> PROVIDED PASSAGE
An estimate of the total number of people who have ever lived was prepared by Carl Haub of the Population Reference Bureau in 1995 and subsequently updated in 2002; the updated figure was approximately 106 billion. Haub characterized this figure as an estimate that required “selecting population sizes for different points from antiquity to the present and applying assumed birth rates to each period”. Given an estimated global population of 6.2 billion in 2002, it could be inferred that about 6% of all people who had ever existed were alive in 2002.

- World population at Wikipedia.org


Assuming that you could meet each of the 115,000,000,000 people who have ever lived for exactly one second, it would take you 3,646 years to meet each of them (though the birth rate – 157,500,000 children per year – would ensure that you never catch up).

One, one-thousand…

How much can you learn about a person in one second?

What lasting impact can any -

…. two, one-thousand…

- individual have if it would take more than a year to simply recall the names of each person born that year?

…. three, one-thousand…

Will your existence matter in one hundred years, after tens of billions of others of your kind have born, aged, and died?

…. four, one-thousand…

Consider, for a moment, what it is that makes you different – are you really that different from the 114,999,000,000 people whose names you can’t remember?

…. five, one-thousand…

LIAR!

Admit it, you can’t even remember one million other peoples’ names.

…. six, one-thousand…

Try it, write them down.

I’ll wager you recall less than 10,000.

…. seven, one-thousand…

You know what the odds are of being an Einstein or a Charlemagne or a Nebuchadnezzar or even a Judas Iscariot?

…. eight, one-thousand…

They’re infinitesimal.

You’re infinitesimal.

…. nine, one-thousand…

You hardly even matter in the solipsist dream you like to pretend the rest of us trespass upon…

…. ten, one-thousand…

4 Responses to “On the Justification of Nihilism”

> WORK TO COMPLETE
According to the passage on the number of people who have ever lived, which organization was Carl Haub part of when he prepared his estimate in 1995?

> DATA SEGMENT
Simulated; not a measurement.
{"formula": "WRu6Al5", "space_group": "Cmmm", "property": "Mössbauer parameters", "of": {"nucleus": "99Ru"}, "method": {"name": "r²SCAN", "program": "our DFT code", "known_error": "In our tests its isomer shifts missed 11 measured ones by 0.06 mm/s on average, of a range of 1.9."}, "notes": ["The parameters are for atoms at rest. Velocities are for the γ ray of 89.4 keV. The coupling is eQVzz, for the excited level's tabulated quadrupole moment Q of +231 mb (Stone, IAEA, INDC(NDS)-0833, 2021). A site's number counts its element's sites in the structure's order.", "The isomer shift is against Ru metal, from the density at the nucleus by a straight line that is fitted to the measured shifts of 11 sites. Four of those are complex ions, which we calculated in salts of our own choice. We haven't compared this nucleus's calculated couplings with measured ones.", "Spin–orbit coupling is left out, which can move the gradients at and beside W. In our tests it moved some heavy elements' by next to nothing, and Bi's in Bi₂Se₃ by over half.", "Where the asymmetry is near 1, the signs and Vzz's axis say little."], "caution": "Some of these results are doubtful; see the notes after them.", "structure": {"cell": {"a": 4.251, "b": 12.709, "c": 6.013}, "sites": [["W", "2a", 0, 0, 0], ["Ru", "4l", 0, 0.5, 0.2513], ["Ru", "8n", 0, 0.1666, 0.2513], ["Al", "2d", 0, 0, 0.5], ["Al", "4i", 0, 0.332, 0], ["Al", "4j", 0, 0.3344, 0.5]], "relaxed_in": "r²SCAN", "starting_structure": "a calculated one from the Alexandria database"}, "values": {"sites": {"Ru1": {"isomer_shift_mm_per_s": -0.29, "quadrupole_coupling_mm_per_s": 0.13, "Vzz_1e21_V_per_m2": 1.68, "asymmetry": 1.0}, "Ru2": {"isomer_shift_mm_per_s": -0.36, "quadrupole_coupling_mm_per_s": 0.12, "Vzz_1e21_V_per_m2": 1.58, "asymmetry": 0.74, "Vzz_axis": "along its bonds to Al and W"}}, "mean_isomer_shift_mm_per_s": -0.34}, "ground_state": {"method": "r²SCAN", "program": "our DFT code", "energy_above_hull_meV_per_atom": 0, "magnetic_order": "none"}, "repeats": [{"of": "a Mössbauer calculation", "report": ["Mössbauer parameters of ⁹⁹Ru, by VASP in r²SCAN, for the crystal at rest and without moments. Every atom is held where it was in our DFT code's calculation of the quadrupole splitting.", "Ru1: quadrupole coupling eQVzz +0.07 mm/s, from Vzz = +0.88 along a and η = 0.84 (a coarser mesh of k-points changes it by 0.01 mm/s).", "Ru2: quadrupole coupling eQVzz −0.08 mm/s, from Vzz = −0.98 along a and η = 0.66 (a coarser mesh of k-points changes it by 0.01 mm/s).", "Vzz is in 10²¹ V/m², and the coupling is for Q = +231 mb, which is the excited level's.", "Spin–orbit coupling is left out, which can move the gradients at and beside W.", "By ABINIT in r²SCAN, with every atom held where it was in our DFT code's calculation, the isomer shift of ⁹⁹Ru is −0.29 mm/s at Ru1 and −0.37 mm/s at Ru2, with a mean of −0.34. ABINIT freezes the core electrons, so it has a straight-line calibration of its own, which misses 11 measured sites by 0.06 mm/s on average.", "ABINIT's shift is for our DFT code's structure, and comes from a line of its own, fitted to nearly the same measured crystals. The number of sites follows from the structure, which the repeat holds, so it isn't checked."]}], "notes_on_the_results": {"notes": ["At Ru1, a coarser mesh of k-points changes the quadrupole coupling by 0.01 mm/s.", "At Ru1 the asymmetry is so near 1 that the quadrupole coupling and Vzz have no sign.", "By Löwdin's projections, Ru1's d orbitals hold 7.52 electrons, and dxy + dx²−y² − (dxz + dyz)/2 − dz² is +0.12, with z along the axis of Vzz; Ru2's d orbitals hold 7.57 electrons, and dxy + dx²−y² − (dxz + dyz)/2 − dz² is +0.12, with z along the axis of Vzz. These counts move charge from anions to cations, so they compare only between sites with like neighbours, and to about 0.03 electron. A positive imbalance makes Vzz more positive, but uneven p orbitals, which aren't counted, often outweigh it."]}, "run_times": {"this_property": ["Our DFT code, r²SCAN single point with electric field gradients (12 atoms, 1,152 k-points): 10 s on 16 vCPUs (AMD EPYC).", "Our DFT code, r²SCAN single point with electric field gradients (12 atoms, 540 k-points): 19 s on 4 vCPUs (AMD EPYC).", "Our DFT code, r²SCAN single point (12 atoms, 540 k-points): 31 s on 4 vCPUs (AMD EPYC).", "Together these used 6.0 vCPU-minutes."]}}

> RESPONSE AREA
The Population Reference Bureau